The debate (if it can be elevated to that distinction) over President Obama's proposal to tie future federal financial aid for colleges and universities to a broad new government rating system is instructive - but not of how to make a college education more affordable or what's best for students.
Instead, it tells us more than we want to know about the dysfunction that is the federal government, the sorry state of our oh-so-partisan politics and the higher education industry. None of it is good.
Obama's stated goal, to keep down college costs, is worthy. But the way his proposal would go about that is classic federal government: give points for not just afford ability but a host of other "goals" that may reward schools for things that aren't necessarily part of the equation - average student loan debt, graduation rates and the average earnings of graduates.
And all of this data would have to be collected, passed on and rated Obama is also seeking to give colleges a "bonus" based on the number of graduates who received Pell Grants.

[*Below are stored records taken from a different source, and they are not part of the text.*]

Computed values

amorphous SiO<sub>2</sub> with 4.1 OH groups/nm², C atom (in a molecule with no bond to the surface; bonded to 3 H and N; one of 2 alike) of intact adsorbed SiMe3(NMe2), coverage 0.69 per nm² / PBEsol ΔSCF on r2SCAN+rVV10 geometries (remark: its lab check passed, but had no case like this; one small patch, and a learned potential made the glass; the surface is metastable, as it has a lower form) / binding energy E<sub>b</sub> of the carbon 1s level with respect to the vacuum level of the surface without adsorbates (calibrated to one measured line) 291.28 eV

Simulation summary

[HSE12s] Te₂As₂S [R-3m], 2D form, 1L: calculated VBM–CBM gap = 1.37 eV
[LDA] Zr₆MnInBi [P-6] (remark: doubtful: it includes the strain energy of another functional's geometry): ΔHf = -0.30 eV/atom
[AM05] Au4Cu3In [C2/m], neutral Cu vacancy (next to 8 Au and 4 Cu), 32-atom cell, from the pure elements (remark: doubtful: it includes the strain energy of another functional's geometry): formation enthalpy = 0.91 eV
[HSE06] Ca₂Ir₂GaSi [P4mm], neutral O in an interstitial position, relative to the pure elements, supercell of 24 atoms (remark: doubtful: it includes the strain energy of another functional's geometry): formation enthalpy = -4.62 eV
[r²SCAN+SOC] LiPdH [P4/mmm], (110) surface, 3.9 Å thick layer: work function φ = 4.39 eV
[optB88-vdW] La2AgCu, (110) film, about 8 Å thick, with Li for the outermost Ag: work function φ = 2.50 eV
[r²SCAN+D3(BJ)] Sb₃AsTe₃ [C2/m], neutral Sb-site vacancy (site 1 of 3), supercell of 42 atoms: average DOS within approximately ±0.4 eV of the Fermi level = 0.217 states/eV per atom
[HSE06+D3(BJ)] GaAlTeSe [P3m1], neutral Te on the Se site (site 1 of 4), relative to the pure elements, supercell of 48 atoms: formation enthalpy = 0.44 eV
[rMS-RPBEl] Cu₄Sn [P4/nbm] (remark: doubtful: it includes the strain energy of another functional's geometry): ΔHf = 0.11 eV/atom
[LDA] CaNbRh2 [P4/mmm], (110) surface, 11.1 Å film: calculated VBM–CBM gap = 0.00 eV
[r²SCAN] Sr₂Pd₄Ge₃Si [P-4m2], Pt substitutional on Pd (site 3 of 3), 1 of 16 replaced: substitution energy E_sub = -0.57 eV
[LDA] In₆P₂As₃Sb [P1], Si substitutional on P (site 1 of 2), 1 of 4 replaced: substitution energy E_sub = 1.27 eV
[MACE-MPA-0 (machine-learned potential)] rock-salt MgSe: atomic volume = 20.8 Å^3/atom
[r²SCAN] AgCu₅Zn₄ [P4/mmm], (101) surface, 8.6 Å thick layer: mean nearest-neighbour distance = 2.502 Å, distance between the top and bottom atomic planes of the slab = 7.629 Å, shortest interatomic contact = 2.424 Å
[HSE06] SrY2Te4 [P2/m], neutral H interstitial, 28-atom cell, from the pure elements (remark: doubtful: it includes the strain energy of another functional's geometry): formation enthalpy = 1.91 eV
[PBEsol] K₂MgH₃F [Immm]: ΔHf = -0.99 eV/atom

Calculated properties

Pd5CoSi2 (space group Pmn21), double counting: fixed, bands: r2scan, kelvin: 600
functional: r2SCAN+DMFT at 600 K with a fixed double counting
magnetic-ion share of the DMFT DOS at the gap edge where that share is smaller (0 if gapless or if a wide band sets the gap): 0.00 %

Sr2Cu2O5 (space group Pbam)
functional: r2SCAN
bulk modulus B: 125 GPa

Sc5Co2Pd4Sn2Sb3 (space group I-4m2)
functional: r2SCAN
bulk modulus B: 108 GPa

Ga4As3P (space group I-42m)
functional: r2SCAN
theoretical band gap Eg: 1.3 eV
experimental value: Ga4As3P (alloy, F-43m): band gap = 1.72 eV (film, photoluminescence)

InBe2Si2N5 (space group P21)
functional: r2SCAN
theoretical band gap Eg: 1.4 eV

AgBa (space group R-3m), no spin
functional: r2SCAN
ΔEf: -0.2 eV atom⁻¹

LiF (space group Fm-3m)
functional: r2SCAN+rVV10
density ρ: 2.75 g/cm3
formation energy with respect to competing phases: -767 meV per atom
cohesive energy of the solid: 4.46 eV atom⁻¹
experimental value: density = 2.6 g/cm³ (single crystal, 293 K), cohesive energy = 4.42 eV per atom (NaCl type)

gallium mononitride
functional: HSE06
theoretical band gap Eg: 3.2 eV
experimental value: band gap = 3.34 eV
- Pb₃Sb₂S₄Te₂ [R3̄m]: r²SCAN+rVV10 lowest q = 0 optical phonon frequency ν_opt (minus sign if imaginary) 21.67 cm^-1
Computed values

Sr3RhC3P2N (No. 6)
functional: r2SCAN
average bond length from Rh to its 3 closest atoms: 1.883 Å

Ca2MgCoRh (C2/c)
functional: PBEsol
average bond length from Rh to its 3 closest atoms: 2.565 Å
average bond length from Co to its 3 closest atoms: 2.543 Å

Calculated properties

DFT-r2SCAN gives the NiRhP (111) surface (space group P4/nmm, no. 129) (P termination above Rh) an outward relaxation of surface P atoms relative to the slab center of -0.15 angstrom. DFT-r2SCAN gives the (001) surface of YRuSi (space group Pnma) (ending in Y over Si) an outward relaxation of surface Y atoms relative to the slab center of -0.03 angstrom. DFT-r2SCAN predicts that the (110) surface of rutile CrO2 (space group P42/mnm) (ending in O over Cr2O2) has an outward relaxation of surface O atoms relative to the slab center of 0.00 angstrom. DFT-r2SCAN gives the AuSnIrS3 (001) surface (space group Cmcm, no. 63) (half a layer of AuSnS termination above S) an outward relaxation of surface Au atoms relative to the slab center of -0.58 angstrom, an outward relaxation of surface Sn atoms relative to the slab center of -0.34 angstrom and an outward relaxation of surface S atoms relative to the slab center of 0.02 angstrom. DFT-r2SCAN predicts that the CaBe2Ge2-type HoIr2Si2 (101) surface (half a layer of Ho termination above IrSi) has an outward relaxation of surface Ho atoms relative to the slab center of -0.35 angstrom. DFT-r2SCAN predicts that the (001) surface of Ba8Al10O5(BO3)12 (space group P-1) (ending in 2 Ba over O6B) has an outward relaxation of surface Ba atoms relative to the slab center of -0.28 angstrom. DFT-r2SCAN gives the TbAl4 (001) surface (space group Imma, no. 74) (2 Al termination above TbAl) an outward relaxation of surface Al atoms relative to the slab center of -0.01 angstrom. DFT-r2SCAN predicts that the CaLa4Si3O13 (10-10) surface (space group P6_3, no. 173) (O termination above O and SiO) has an outward relaxation of surface O atoms relative to the slab center of -0.26 angstrom. r²SCAN+U gives the Rb2NaCoF6 (110) surface (space group Immm, no. 71) (half a layer of Rb termination above F) an outward relaxation of surface Rb atoms relative to the slab center of -0.22 angstrom. DFT-r2SCAN predicts that the KY2CuS4 (130) surface (space group Cmcm, no. 63) (half a layer of Cu termination above K) has an outward relaxation of surface Cu atoms relative to the slab center of -0.52 angstrom. r²SCAN+rVV10 gives the (100) surface of orthorhombic GeS2 (space group Fdd2) (ending in half a plane of Ge over S) an outward relaxation of surface Ge atoms relative to the slab center of -1.07 angstrom. DFT-r2SCAN predicts that the (001) surface of Ni3Sn2 (space group Pnma) (ending in Sn over 3 Ni) has an outward relaxation of surface Sn atoms relative to the slab center of 0.04 angstrom. r²SCAN+rVV10 gives the (0001) surface of Mg2Ga2Se3S2 (space group P-3m1) (ending in Se over Ga) an outward relaxation of surface Se atoms relative to the slab center of 0.00 angstrom. DFT-r2SCAN predicts that the TlF3 (031) surface (space group Pnma, no. 62) (0.5 F (out of 2 F) termination above half a layer of F, 0.5 F (out of 2 F), half a layer of Tl, half a layer of Tl, 1.5 F (out of 2 F), half a layer of F, F, 1.5 F (out of 2 F) and Tl) has an outward relaxation of surface F atoms relative to the slab center of -0.09 angstrom. r²SCAN+rVV10 predicts that the HfSe3 (100) surface (space group P2_1/m, no. 11) (Se termination above Se and Hf) has an outward relaxation of surface Se atoms relative to the slab center of 0.15 angstrom. r²SCAN+rVV10 predicts that the β-AuSe (001) surface (half a layer of Au termination above Se) has an outward relaxation of surface Au atoms relative to the slab center of -1.10 angstrom.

First-principles data

Crystal  Space group  Case  Method  Remark  Result
ScCu4Al  F-43m  neutral Sc-on-Cu antisite, 24-atom cell, from the pure elements  optB88-vdW  doubtful: it includes the strain energy of another functional's geometry  ΔEf 1.55 eV
ZnTe (zinc telluride)  F-43m  Pd substituting for Zn, sublattice concentration 1/16  r²SCAN+rVV10  doubtful: the moment doesn't fit the electron count, so bands are partly filled on this k-mesh  cell spin magnetic moment 0.889 Bohr magnetons; largest atomic spin magnetic moment 0.329 Bohr magnetons
MgAg2Cu  I4/mmm  (100) surface, 4.0 Å film  DFT (r2SCAN)  doubtful  vacuum work function 3.90 eV
CuH3NCl  I213  neutral N-on-Cl antisite, 48-atom cell  DFT-PBEsol  -  calculated largest eigenvalue gap in the neighborhood of the Fermi level 1.490 eV; calculated E_LUMO − E_HOMO 0.441 eV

{"compound": "Ni₂MoO₄", "space_group": "Cmmm", "method": "r2SCAN+U", "theoretical density [g/cc]": 5.96}
{"compound": "Ac₂O₃", "space_group": "P-3m1", "method": "DFT (PBE)", "theoretical density [g/cc]": 8.97, "energy of cohesion [eV per atom]": 6.64, "expt.": "density = 9.19 g/cm³ (hexagonal, 293 K)"}
{"compound": "LiH₂PO₄", "space_group": "Pna2₁", "method": "r2SCAN+rVV10", "theoretical density [g/cc]": 2.20, "energy above the convex hull of competing phases [meV per atom]": 17, "energy of cohesion [eV per atom]": 4.62, "expt.": "density = 2.03 g/cm³"}
{"compound": "RbAc₂AgPo₄", "space_group": "Cmcm", "method": "r2SCAN+rVV10", "theoretical density [g/cc]": 7.55, "energy above the convex hull of competing phases [meV per atom]": 45, "energy of cohesion [eV per atom]": 3.92}
{"compound": "NiBe₂", "space_group": "I4/mmm", "method": "DFT (r2SCAN)", "theoretical density [g/cc]": 5.01, "energy above the convex hull of competing phases [meV per atom]": 33, "energy of cohesion [eV per atom]": 4.40, "electronic density of states at the Fermi level N(E_F) [per eV per atom]": 0.29}
{"compound": "NaGeCl₃", "space_group": "P2₁2₁2₁", "method": "r2SCAN+rVV10", "theoretical density [g/cc]": 2.68, "energy of cohesion [eV per atom]": 3.26}
{"compound": "Ba₂FeZrO₆", "space_group": "Fm-3m", "method": "r2SCAN+U", "theoretical density [g/cc]": 6.34, "energy above the convex hull of competing phases [meV per atom]": 47, "electronic density of states at the Fermi level N(E_F) [per eV per atom]": 0.14}
{"compound": "HgPtS₂", "space_group": "C2/m", "method": "r2SCAN+rVV10", "theoretical density [g/cc]": 8.93, "energy of cohesion [eV per atom]": 3.59}
{"compound": "Rb2Au3", "space_group": "Immm", "method": "DFT (PBE)", "theoretical density [g/cc]": 8.30, "energy above the convex hull of competing phases [meV per atom]": -30, "energy of cohesion [eV per atom]": 2.44, "electronic density of states at the Fermi level N(E_F) [per eV per atom]": 0.21}
{"compound": "RhOsS₃", "space_group": "R32", "method": "DFT (r2SCAN)", "theoretical density [g/cc]": 7.91, "energy above the convex hull of competing phases [meV per atom]": 112, "energy of cohesion [eV per atom]": 4.91}
{"compound": "arsenopyrite-type RuSbTe", "method": "DFT (r2SCAN)", "theoretical density [g/cc]": 8.69, "energy of cohesion [eV per atom]": 4.06, "expt.": "density = 8.87 g/cm³ (arsenopyrite type, 298 K, X-ray density)"}
{"compound": "Mn₅O₈", "space_group": "Imm2", "method": "r2SCAN+U", "theoretical density [g/cc]": 4.55, "expt.": "Mn5O8 (phase not stated): density = 4.85 g/cm³ (293 K)"}
{"compound": "Cs2Co3Se4", "space_group": "Ibam", "method": "r2SCAN+rVV10", "theoretical density [g/cc]": 5.20, "energy above the convex hull of competing phases [meV per atom]": -46, "energy of cohesion [eV per atom]": 3.78}
{"compound": "K2NaNiF6", "space_group": "I4/mmm", "method": "r2SCAN+U", "theoretical density [g/cc]": 3.35, "energy above the convex hull of competing phases [meV per atom]": -25}
{"compound": "Li₂PtO₃", "space_group": "C2/m", "method": "DFT (PBE)", "theoretical density [g/cc]": 7.40, "energy above the convex hull of competing phases [meV per atom]": -131, "energy of cohesion [eV per atom]": 4.36}
{"compound": "CsSn2Cl5", "space_group": "I4/mcm", "method": "r2SCAN+rVV10", "theoretical density [g/cc]": 3.79, "energy above the convex hull of competing phases [meV per atom]": -12, "energy of cohesion [eV per atom]": 3.33}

B11 TiAg [P4/nmm], (101) surface, 10.8 Å film; PBEsol; E<sub>surf</sub> 1.91 J/m^2
Co8Al [I4/mmm], (100) surface, 11.1 Å film; MEAM (force field); E<sub>surf</sub> 2.15 J/m^2
Na1 Rh1 S2 [P-3m1, #164], (11-20) surface plane, 9.0 Å film; MACE-MPA-0 (machine-learned potential); E<sub>surf</sub> 0.81 J/m^2
tetragonal CsO<sub>2</sub>, (001) surface plane, 7.1 Å film; PBEsol; E<sub>surf</sub> 0.11 J/m^2
S1 Sn1 [P2<sub>1</sub>2<sub>1</sub>2<sub>1</sub>, #19], (001) surface plane, 19.4 Å film; PBEsol; E<sub>surf</sub> 0.24 J/m^2
C1 Cu1 N2 [Cmcm, #63], (100) surface plane, 5.9 Å film; PBEsol (remark: doubtful: the cells may differ in a second way, such as a distortion that only some of them made, so their differences needn't come from the stated change); E<sub>surf</sub> 0.30 J/m^2
NiCu2Si [I-4m2], (100) surface, 5.4 Å film; r2SCAN+rVV10; E<sub>surf</sub> 2.09 J/m^2
Pd1 V4 [Fmmm, #69], (100) surface plane, 6.1 Å film; r2SCAN (remark: doubtful); E<sub>surf</sub> 2.21 J/m^2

Simulation summary

| formula | space group | system | theory | remark | result |
|---|---|---|---|---|---|
| CaBi2S4 | - | neutral S vacancy (6-fold site) in a sheet, 28-atom cell, from the pure elements | DFT-HSE06 | - | energy of formation 3.08 eV |
| Au4Zn | R-3m | (10-11) surface, 7.5 Å film | DFT-PBEsol | - | calculated electronic band gap 0.00 eV |
| Tl2ZrBr6 | R-3 | - | rev-vdW-DF2 | - | harmonic average of the effective mass of holes over crystal directions 1.331 m_0 |
| TaNiSi | Pnma | (100) surface, 6.2 Å film | DFT-HSE06 | doubtful: it includes the strain energy of another functional's geometry | surface energy per unit area 3.24 J/m^2 |
| LuAuSi | P-6m2 | (11-20) surface, 8.5 Å film | BEEF-vdW | - | workfunction 4.44 eV |
| TaMn3 | P3m1 | neutral V_Ta (next to 12 Mn and 4 Ta), 36 atoms per supercell | SOGGA | not the ground state; doubtful | maximum spin magnetic moment on a single atom 3.251 μB |
| SrPtZn | P63/mmc | (11-20) surface, 6.5 Å film | PET-OMat-S (machine-learned potential) | - | surface energy per unit area 0.78 J/m^2 |
| MgBi2O6 | P42/mnm | N substituting for O (site 1 of 2), 1 in 24 | DFT-r2SCAN | - | a-axis lattice constant 4.863 Å; lattice parameter c 9.759 Å; average nearest-neighbor distance at the 3-coordinate dopant site 2.173 Å; relative change in volume per atom 0.798 % |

First-principles data

Fe₄Si₃Ge (Im-3m, #229) was studied in rMS-RPBEl, where its energy of mixing from FeSi and FeGe in the Pm-3m structure equals 31.38 meV/atom.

Compound & Symmetry & Functional & Remark & Result \\
\hline
AsHfRh & Pnma, orthorhombic & r²SCAN+SOC & doubtful: it includes the strain energy of another functional's geometry & E_f -1.1 eV atom⁻¹ \\
In₅MgNi₆ & C2/m, monoclinic & DFT-r2SCAN & - & D(E) averaged from about 0.4 eV below to about 0.4 eV above E_F 0.521 states/eV per atom \\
Simulation summary

Compound & Symmetry & Method & Remark & Mixing enthalpy with respect to P3 Cd2Zn4S5Te and P3 Cd2Hg4S5Te [meV atom⁻¹] \\
\hline
Hg3ZnCd2S5Te & P1, No. 1 & DFT (LDA) & doubtful: it includes the strain energy of another functional's geometry & -0.574 \\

| Compound | Case | Theory | Effective coordination number of Ce | Mean bond length of Ce [Å] | Effective coordination number of Zr | Mean bond length of Zr [Å] | Effective coordination number of O | Mean bond length of O [Å] |
|---|---|---|---|---|---|---|---|---|
| polar Pca2₁ phase of ZrO2 with 6.25 cat.% Ce | (001) film, +1% epitaxial strain, one Zr30Ce2O64 SQS supercell | r²SCAN+rVV10 | 6.7 | 2.275 | 6.7 | 2.155 | 3.4 | 2.159 |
Computed values

reaction AlH(CH3)2* → Al(CH3)2* + H* on Al-terminated θ-CuAl2(001) precovered with 15.7 Al per nm², in-plane cell area 1.46 nm² by harmonic transition-state theory on RPBE//rev-vdW-DF2 (remark: the surface itself rearranges) → log10 of the forward rate constant in s⁻¹ (200 °C) 11.0, log10 of the forward rate constant in s⁻¹ (300 °C) 11.4, log10 of the forward rate constant in s⁻¹ (400 °C) 11.6, log10 of the backward rate constant in s⁻¹ (300 °C, per site at unit coverages) 10.8, log10 of the reaction probability per collision from the gas (300 °C) -0.4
Computed values

D03 Fe3Si, spins alternating (110) planes / MS1 / volume per atom: 10.9 Å³/atom; vs experiment: Fe3Si (Fm-3m): volume = 11.34 Å³/atom (diffraction)
Ba2BiTaO6 (C2/m), +1.5% uniaxial strain along [001] / r2SCAN / median energy of optical excitations: 7.009 eV / strain energy: 1.780 meV atom⁻¹ / σ (uniaxial, tension positive): 2.550 GPa
VNb2Cr2N5 (Imm2) / r2SCAN / electronic DOS in a window of about ±0.2 eV centered on the Fermi energy: 0.381 states/eV per atom / spin polarization P close to the Fermi level: -8.34 % / maximum site-projected spin moment: 2.669 Bohr magnetons
C15H10O2 (P-1), at 1 GPa / HSE06+D3(BJ) (remark: without LO-TO splitting) / top zone-centre optical mode: 3269 1/cm
Ta2Ni5Pd5 (Pmmm), -3% uniaxial strain along [010], other dimensions held / r2SCAN / calculated energy gap: 0.00 eV
PtCu3 (P4/nmm), +1.2% biaxial strain in the (001) plane / MEAM (force field) / volume per atom: 12.8 Å³/atom
AsS2 (Pa-3) / r²SCAN+D3(BJ) / bulk elastic modulus: 80 GPa
W4Pd (Fmmm) / PBEsol / enthalpy of formation: 0.05 eV atom⁻¹
Ga4AlBAs6 (P3m1) / vdW-DF2 / calculated energy gap: 0.00 eV
Tl2S (P-3m1) / LDA (remark: doubtful: it relaxed to a cell whose proportions differ from the given one's by over 8%) / elastic stiffness constant C44: 22.90 GPa / Voigt-Reuss-Hill Poisson ratio ν_VRH: 0.298 / v_L (polycrystal): 2.259 km s⁻¹ / shear sound speed (polycrystalline): 1.212 km s⁻¹ / θ_D from the mean sound velocity: 133.3 K
NaCd2InS4 (I-42m) / PBEsol / orientationally averaged effective hole mass (harmonic average): 0.442 m0 / arithmetic mean of the Voigt and Reuss shear moduli: 13.03 GPa / isotropic Young's modulus in the Voigt–Reuss–Hill (VRH) scheme: 35.89 GPa / elastic stiffness constant C11: 62.24 GPa / elastic stiffness constant C12: 43.59 GPa
PbSnHg2Se4 (R3m) / SG4 (remark: doubtful: it includes the strain energy of another functional's geometry) / enthalpy of formation: -0.29 eV atom⁻¹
{"compound": "MgCaTe2", "space_group": "P4/mmm, no. 123", "method": "PBEsol", "mean atomic volume [Å³ per atom]": 28.8}
{"compound": "MnCoNiMg", "space_group": "F-43m, no. 216", "method": "r2SCAN", "mean atomic volume [Å³ per atom]": 12.6}
{"compound": "ordered Ba0.5Sr0.5AuSi2P3", "space_group": "Pm, no. 6", "method": "optB88-vdW", "mean atomic volume [Å³ per atom]": 23.2}
{"compound": "In2SnF4", "space_group": "I4/mmm", "method": "r2SCAN+rVV10", "mean atomic volume [Å³ per atom]": 18.0}
{"compound": "Mg5SSe4", "space_group": "Immm", "system": "at 6 GPa", "method": "PET-OMAD-S (machine-learned potential)", "mean atomic volume [Å³ per atom]": 18.2}
{"compound": "Ag2ZnSiSSe3", "space_group": "Cm, no. 8", "method": "LDA", "mean atomic volume [Å³ per atom]": 22.1}
{"compound": "LaCu2BiO2Se2", "space_group": "P4mm, no. 99", "system": "biaxially strained by +1.5% in the (100) plane", "method": "r2SCAN", "mean atomic volume [Å³ per atom]": 18.1}
{"compound": "Hf2AlSi2", "space_group": "Immm", "method": "r2SCAN+SOC", "mean atomic volume [Å³ per atom]": 16.6}
{"compound": "L21 TaFe2Al", "system": "biaxially strained by +1.6% in the (110) plane", "method": "r2SCAN", "mean atomic volume [Å³ per atom]": 12.9}
{"compound": "Cu2ZnSnS4", "space_group": "I-42m, no. 121", "system": "uniaxial [100] strain of +3%", "method": "PBEsol", "mean atomic volume [Å³ per atom]": 19.5, "measured": "unstrained Cu2ZnSnS4 (I-4): volume 20.02 Å³/atom (293 K, diffraction)"}
{"compound": "ordered NbAs0.125P0.875", "space_group": "Cmm2, no. 35", "system": "pressure: 12 GPa", "method": "r2SCAN+rVV10", "mean atomic volume [Å³ per atom]": 15.2}
{"compound": "BaSrTiTe2Se2", "space_group": "P2_1, no. 4", "method": "r2SCAN", "mean atomic volume [Å³ per atom]": 34.7}
{"compound": "K2NaIrH6", "space_group": "Fm-3m, no. 225", "method": "PBEsol", "mean atomic volume [Å³ per atom]": 12.8}
{"compound": "ordered InSe0.75S0.25", "space_group": "R3m, no. 160", "system": "pressure: 0.5 GPa", "method": "r2SCAN+D4", "mean atomic volume [Å³ per atom]": 28.4}
{"compound": "YSc3C2", "space_group": "R-3m, no. 166", "method": "PBEsol", "mean atomic volume [Å³ per atom]": 18.6}
{"compound": "NaYS2", "space_group": "R-3m", "method": "PBEsol", "mean atomic volume [Å³ per atom]": 22.1, "measured": "volume 22.49 Å³/atom (302 K, diffraction)"}
{"compound": "TiSi3C4", "space_group": "P-4m2, no. 115", "method": "PBEsol", "mean atomic volume [Å³ per atom]": 11.0}
{"compound": "YNi2Al", "space_group": "P6_3/mmc, no. 194", "method": "MACE-MPA-0 (machine-learned potential)", "mean atomic volume [Å³ per atom]": 16.9}
{"compound": "Cs2PtCl2Br2", "space_group": "Pmm2, no. 25", "system": "biaxially strained by -1% in the (001) plane", "method": "PBEsol", "mean atomic volume [Å³ per atom]": 37.6}
{"compound": "Mg3BN3", "space_group": "P4/mmm, no. 123", "system": "uniaxial [110] strain of -1.2%", "method": "rSCAN", "mean atomic volume [Å³ per atom]": 10.5, "measured": "unstrained Mg3BN3 (P63/mmc): volume 12.46 Å³/atom (diffraction)"}
{"compound": "PbO2", "space_group": "I4_1/amd, no. 141", "system": "biaxially strained by -3% in the (100) plane", "method": "LDA", "mean atomic volume [Å³ per atom]": 14.5, "measured": "unstrained PbO2 (P42/mnm): volume 13.87 Å³/atom (diffraction)"}
{"compound": "ordered Cd0.25Mg0.75Te", "space_group": "Pmm2, no. 25", "method": "r2SCAN", "mean atomic volume [Å³ per atom]": 34.1}
{"compound": "MgGa4O7", "space_group": "C2/c, no. 15", "system": "pressure: 1.5 GPa", "method": "r2SCAN", "mean atomic volume [Å³ per atom]": 12.1}
{"compound": "Sn2HfO4", "space_group": "P4_2/mbc, no. 135", "method": "MACE-MPA-0 (machine-learned potential)", "mean atomic volume [Å³ per atom]": 17.5}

The words were barely out of Obama's mouth when Republicans weighed in. Sen. Lamar Alexander of Tennessee, the top Republican on the Senate Health, Education, Labor and Pensions Committee, said Obama wanted to take "a good idea for one state and (force) all 6,000 institutions of higher education to do the exact same thing ..." The proposal does no such thing, but the claim laid the foundation for a bigger stretch: That Obama wants to turn "Washington into a sort of national school board ..." a claim straight out of the "government is too big" GOP playbook.
For colleges and universities, the proposal could mean millions of federal aid dollars - an issue much too important to actually take a stand. Molly Corbett Broad, president of the American Council on Education a lobbyist for colleges and universities in Washington, commented but said absolutely nothing.
"This is extraordinarily complicated stuff, and it's not clear we have the complete data or accurate data," she said. What's higher ed without data?
An Obama proposal that has gotten little notice probably should get more: create a $1 billion college "Race to the Top" competition to reward states for significant policy changes while containing tuition costs.
It shouldn't surprise anyone that amid all the back and forth, the people not heard from - or represented - were students. And it shouldn't be surprising that the afford ability crisis that threatens higher ed got drowned, again, in politics and babble. In the meantime, families will keep looking for ways to give their children a chance at a degree, and students will take on more and more debt.